Virtual Labs

Ring Rolling process

Theory

Ring rolling is a specialized type of metal forming operation, which reduces the thickness (cross section) and enlarges the diameter (circumference) of the work piece by a squeezing action as it passes between two rotating rolls. The ring rolling process is widely used to produce seamless rings with outer diameters ranging from 100 millimetres up to 8 meters using cold or hot work pieces.

These rings are commonly used as flanges, pipe flanges, ring gears, structural rings, gas-turbine rings, etc. Titanium and super alloy rings are used as housing parts for jet engines in the aerospace industry.

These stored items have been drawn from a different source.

Calculated properties

Calculations on La₂Ni₄ZnGa₃ (P4̄m2, tetragonal) with PBEsol yield an E_f of -0.50 eV atom⁻¹.

Calculations on MnIr₂Sn₄ (R3̄m, rhombohedral) with HSE06 (remark: not the ground state; doubtful: it relaxed to a cell whose proportions differ from the given one's by over 8%) yield an atomic volume of 19.8 Å3/atom.

Calculations on Cd₂SnGeP₄ (Ama2, orthorhombic) (fixed Cd₂SnGeAs₄ cell) with r²SCAN yield a DOS near E_F (about ±0.4 eV) of 0.184 states/eV per atom.

With N12, we obtain for SnGe2C3Si2 (P1) (-2.4% biaxial strain in the (001) plane) an atomic volume of 13.5 Å3/atom.

Calculations on TaW₂AlC₂ (P6₃/mmc, hexagonal) with LDA yield a DOS near E_F (about ±0.4 eV) of 0.505 states/eV per atom.

With r²SCAN, we obtain for Co₇Al (Fm3̄m, cubic) (biaxially strained by -0.8% in the (001) plane) a magnetization M of 1.45 μ_B/atom.

With r2SCAN+D3(BJ)-ATM, we obtain for rhombohedral BaTiO3 (R3m) an E_f of -3.46 eV atom⁻¹. Experiment gives BaTiO3 (P4mm) a formation enthalpy of -397.6 kcal/mol (298 K).

Calculations on Mn₅Pb₂Al (I4/mmm, tetragonal) with PBEsol yield a density of 9.626 g cm⁻³ and a nearest-neighbor distance averaged over all atoms of 2.601 angstrom.

Calculations on scheelite-type PbWO4 (I41/a) with PBEsol yield an E_f of -1.95 eV atom⁻¹. As measured, PbWO4 (I41/a) has a formation enthalpy of -1121 kJ/mol (298 K, Kubaschewski's thermochemical tables).

Calculations on NaMgAsI6 (P312) with PBEsol yield an atomic volume of 35.9 Å3/atom.

Calculations on ZrV₂ (P6/mmm, hexagonal) with PBEsol yield an atomic volume of 16.3 Å3/atom. In experiments on ZrV2 (Fd-3m), the volume is 17.15 Å³/atom (diffraction).

Calculations on CuRuTa₂ (P4/mmm, tetragonal) with PET-OMat-S (machine-learned potential) yield a stiffness matrix element C44 of 72.20 GPa and a Poisson's ratio (Voigt–Reuss–Hill average) of 0.428.

With r²SCAN, we obtain for Rb₂K₂CdBi₂ (R3̄m, rhombohedral) an atomic volume of 49.4 Å3/atom.

Calculations on Ta₄CrFe₃ (I4/mmm, tetragonal) with PBEsol yield an E_f of -0.16 eV atom⁻¹.

Calculations on Nb₂PdS₄ (C2/m, monoclinic) with SOGGA yield a DOS near E_F (about ±0.2 eV) of 0.537 states/eV per atom.

With r2SCAN+rVV10, we obtain for Bi₃SbS₃Te₃ (Pm, monoclinic) (remark: doubtful) a hole eff. mass (directional harmonic avg.) of 0.403 m_0.

With HSE06, we obtain for MnTeS₂ (R3̄m, rhombohedral) a calculated energy gap of 0.00 eV.

With PBEsol, we obtain for Al₅Ga₃N₈ (C222, orthorhombic) a photon energy at which the absorption coefficient reaches 10 μm⁻¹ of 4.660 eV, an optical reflectivity at a wavelength of 589 nm of 19.35 %, a n at 589 nm of 2.571, an imaginary refractive index (589 nm) of 0.000, a n at 193 nm of 3.631 and an imaginary refractive index (193 nm) of 1.263.

Calculations on Ga₂Se₂Te (I4₁md, tetragonal) (biaxially strained by +1.5% in the (001) plane, cell otherwise fixed) with HSE06 yield a calculated minimum direct energy gap of 2.610 eV, an energy relative to the unstrained structure of 2.285 meV per atom and a mean biaxial stress (tension positive) of 0.967 GPa.

Calculations on Cu2NiSn (P4/mmm) (-3% uniaxial strain along [110]) with PBEsol+DMFT yield a max. long-lived d moment (PM state) of 0.056 Bohr magnetons, a maximum instantaneous local moment of a d shell of 0.929 Bohr magnetons and a quasiparticle mass enhancement factor m*/m_b of 1.148.

With HSE06, we obtain for MnPt₄Cd₃ (Pmmm, orthorhombic) (fixed MnPt₄Zn₃ cell) a magnetization M of 0.60 μ_B/atom.

Calculations on SrTe₃ (P4̄2₁m, tetragonal) with LDA (remark: doubtful: the k-points may have missed a band edge, or a crossing of bands) yield a calculated energy gap of 0.56 eV.

Calculations on MgSn3O4 (P4mm) (at 1 GPa) with rev-vdW-DF2 yield a calculated energy gap of 0.99 eV.

Calculations on SrZrO₃ (Cmcm, orthorhombic) (7.5 GPa) with r²SCAN (remark: doubtful) yield a hole eff. mass (directional harmonic avg.) of 1.831 m_0.

Calculations on Y₄PtGa₃ (Imm2, orthorhombic) (0.5 GPa) with PBEsol yield a DOS near E_F (about ±0.2 eV) of 0.750 states/eV per atom.

With PBEsol, we obtain for Nb2FeZn (P4/mmm) an atomic volume of 14.7 Å3/atom.

Calculations on SnGeSi₈ (Imm2, orthorhombic) with WC yield an atomic volume of 21.9 Å3/atom.

With rMGGAC, we obtain for B₂AsP (P4̄m2, tetragonal) an effective mass of electrons of 0.33 m_0.

Calculations on C2H12Ga2N2 (P21/c) (at 1 GPa) with TASK yield a calculated energy gap of 6.49 eV.

Calculations on C₃₄H₄₂N₆NiS₄ (P1̄, triclinic) (1 GPa) with r2SCAN+rVV10 yield an atomic volume of 9.2 Å3/atom. In the lab, C34H42N6NiS4 (P-1) at ambient pressure shows a volume of 10.96 Å³/atom (296 K, diffraction).

With HSE06, we obtain for SiGeO4 (I-4) an a-axis length of 5.040 angstrom, a c-axis lattice parameter of 7.472 angstrom and a density of 2.882 g cm⁻³.

Calculations on Bi₃O₄Br (P4/mmm, tetragonal) with r²SCAN yield an E_f of -1.34 eV atom⁻¹.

DFT results

Calculations on Si at the coincidence interface of Mo(110) with Si-terminated 3C-SiC(111) (substitution at the most open Mo site, coverage one solute per 0.84 nm², 6 and 5 surface cells matched, relative rotation 19.5°, SiC strained 2.3% and 0.2%) with r2SCAN (remark: not checked against measurements; an idealized interface, with no sites tried inside the SiC) yield an E$_{seg}$ vs. substitutional solute in bulk Mo (E$_{seg}$ < 0: segregation favored) of 0.40 eV.

With r2SCAN, we obtain for Si at the coincidence interface of Mo(110) with N-terminated TiN(111) (substituting on the most compressed Mo site, one solute atom per 0.98 nm², matched at 14:13 surface cells, rotated by 0.8°, TiN strained by 0.2% and -2.7%) (remark: not checked against measurements; an idealized interface, with no sites tried inside the TiN) an E$_{seg}$ vs. substitutional solute in bulk Mo (E$_{seg}$ < 0: segregation favored) of 1.87 eV.

Calculations on ruthenium at the Σ11 (332)[1$\bar{1}$0] symmetric tilt boundary of body-centered cubic Mo (1 solute atom per 0.93 nm²) with r2SCAN (remark: this method missed its lab check) yield an E$_{seg}$ at the most favorable segregation site, relative to a substitutional site in bulk Mo (negative if bound) of -1.33 eV.

With RPBE, we obtain for W segregated to the coincidence interface between Mo(110) and Ru(0001) (areal solute density 1/1.05 nm⁻², commensurate 15:16 surface cells, θ = 24.7°, ε(Ru) = 3%, 0.9%) (remark: not checked against measurements; an idealized interface, with no sites tried inside the Ru) an E$_{seg}$ at the most favorable segregation site, relative to a substitutional site in bulk Mo (negative if bound) of 0.01 eV.

Calculations on Nb at the Mo(110)/α-quartz SiO$_{2}$(0001) coincidence interface with O-terminated SiO$_{2}$ (one solute atom per 1.19 nm², with SiO$_{2}$ strained -0.9% and -4.3% to fit a 17:6 surface-cell match at 4.7° rotation) with PBEsol (remark: not checked against measurements; an idealized interface, with no sites tried inside the SiO2; the partner has distorted) yield an E$_{seg}$ at the most favorable segregation site, relative to a substitutional site in bulk Mo (negative if bound) of -0.69 eV.

Calculations on Cu segregant at the Ta-terminated Mo(110)/WC-type TaN(0001) coincidence interface (substitution at the most open Mo site, coverage one solute per 1.05 nm², 15 and 14 surface cells matched, relative rotation 0.4°, TaN strained 1.4% and -0.7%) with r2SCAN (remark: not checked against measurements; an idealized interface, with no sites tried inside the TaN) yield an E$_{seg}$ vs. substitutional solute in bulk Mo (E$_{seg}$ < 0: segregation favored) of -0.06 eV.

Calculations on interfacial P in the Mo(110)/Si$_{3}$N$_{4}$(0001) coincidence interface (beta polymorph of Si$_{3}$N$_{4}$) (substitution at the most open Mo site, coverage one solute per 1.05 nm², 15 and 2 surface cells matched, relative rotation 19.5°, Si$_{3}$N$_{4}$ strained 3.6% and 1.5%) with r2SCAN (remark: not checked against measurements; an idealized interface, with no sites tried inside the Si3N4) yield an E$_{seg}$ vs. substitutional solute in bulk Mo (E$_{seg}$ < 0: segregation favored) of -1.64 eV.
Within optB88-vdW, Pb5S2Se3 (R-3m) (remark: doubtful: it includes the strain energy of another functional's geometry) is found to have a formation energy from the elements of -0.64 eV/atom.
Within PBEsol, NiZrO3 (nickel zirconium oxide) (R-3, No. 148) is found to have a formation energy from the elements of -2.22 eV/atom.
intermetallic SrCa3Rh6Zn2 (R3m, No. 160) was studied in rev-vdW-DF2 (remark: doubtful: it includes the strain energy of another functional's geometry), where its formation energy from the elements equals -0.45 eV/atom.
Within r2SCAN, intermetallic PtCuGa4 (P4/mmm, No. 123) is found to have a formation energy from the elements of -0.37 eV/atom.
Within PBEsol, FrLiHgS2 (francium lithium mercury sulfide) (I-4m2, No. 119) is found to have a formation energy from the elements of -0.92 eV/atom.
Within revTPSS, Cs2KInCl4 (cesium potassium indium chloride) (P2/m, No. 10) (remark: doubtful: it includes the strain energy of another functional's geometry) is found to have a formation energy from the elements of -1.68 eV/atom.
Mg2CuZnO4 (magnesium copper zinc oxide) (Pmm2, No. 25) was studied in r²SCAN+rVV10, where its formation energy from the elements equals -1.96 eV/atom.
NbNiSi (niobium nickel silicide) (P-62m, No. 189) was studied in r2SCAN, where its formation energy from the elements equals -0.67 eV/atom.
Within SevenNet-l3i5 (machine-learned potential), Zr6MnIn2 (P-62m) is found to have a formation energy from the elements of -0.21 eV/atom.
HfNi2Si2 (I4/mmm) was studied in vdW-DF2, where its formation energy from the elements equals -0.49 eV/atom.
Within PET-MAD-S 1.6 (machine-learned potential), CGe2Si5 (I-42m) is found to have a formation energy from the elements of 0.12 eV/atom.
Within optB88-vdW, intermetallic ScTa2Ru3 (P4/mmm, No. 123) (remark: doubtful: it includes the strain energy of another functional's geometry) is found to have a formation energy from the elements of -0.55 eV/atom.
Within r2SCAN, La3O4Br (P4/mmm) is found to have a formation energy from the elements of -3.54 eV/atom.
ZrAuBr6 (zirconium gold bromide) (P-1, No. 2) was studied in MS-B86bl (remark: doubtful: it includes the strain energy of another functional's geometry), where its formation energy from the elements equals -0.76 eV/atom.
Within RPA@r²SCAN, HfV3C4 (hafnium vanadium carbide) (Pm-3m, No. 221) (remark: doubtful: it includes the strain energy of another functional's geometry) is found to have a formation energy from the elements of -0.48 eV/atom.
Within N12, Al4N2PSb (Cm) (remark: doubtful: it includes the strain energy of another functional's geometry) is found to have a formation energy from the elements of -0.30 eV/atom.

DFT results

r2SCANh run on UO2 (Fm-3m) (remark: in its own antiferromagnetic order) finished: net magnetization = 0.00 Bohr magnetons per atom
AM05 run on Fe2P (P-62m) (remark: in its own antiferromagnetic order) finished: net magnetization = 0.00 Bohr magnetons per atom [lab value: saturation moment per atom = 0.98 μB (single crystal, 4.2 K, magnetization along the principal axes)]
GGA-PBEsol run on Ca2Fe2O5 (Pnma) (remark: in its own antiferromagnetic order) finished: net magnetization = 0.00 Bohr magnetons per atom
r2SCAN+rVV10 run on As2Mn2Sr (P-3m1) (remark: in its own antiferromagnetic order) finished: net magnetization = 0.00 Bohr magnetons per atom
HSE06+D3 run on PbFeO(BO3) (Pnma) (remark: in its own antiferromagnetic order) finished: net magnetization = 0.00 Bohr magnetons per atom
r2SCAN+D4 run on EuIr2Si2 (I4/mmm) (remark: in its own antiferromagnetic order) finished: net magnetization = 0.00 Bohr magnetons per atom
SCAN run on LuMnO3 (P63cm) (remark: in its own antiferromagnetic order) finished: net magnetization = 0.00 Bohr magnetons per atom
GGA-PBE run on T′-CuNd2O4 (I4/mmm) (remark: 4f moments left out) finished: net magnetization = 0.01 Bohr magnetons per atom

Advantages of the process include uniform quality, smooth surface finish, close tolerance, short production time, and relatively small material loss. However, ring rolling is poor in adequate filling of roll cavities when they are too deep, as material tends to expand in diameter instead of filling the cavities.

Figure: (a) 3-D View of Ring Rolling Process, (b) Schematic View of Ring Rolling Process

Ring Rolling Process Description

A typical ring rolling process consists of two sets of rolls: a radial set that reduces the radial thickness of the ring and an axial set that controls the width of the ring.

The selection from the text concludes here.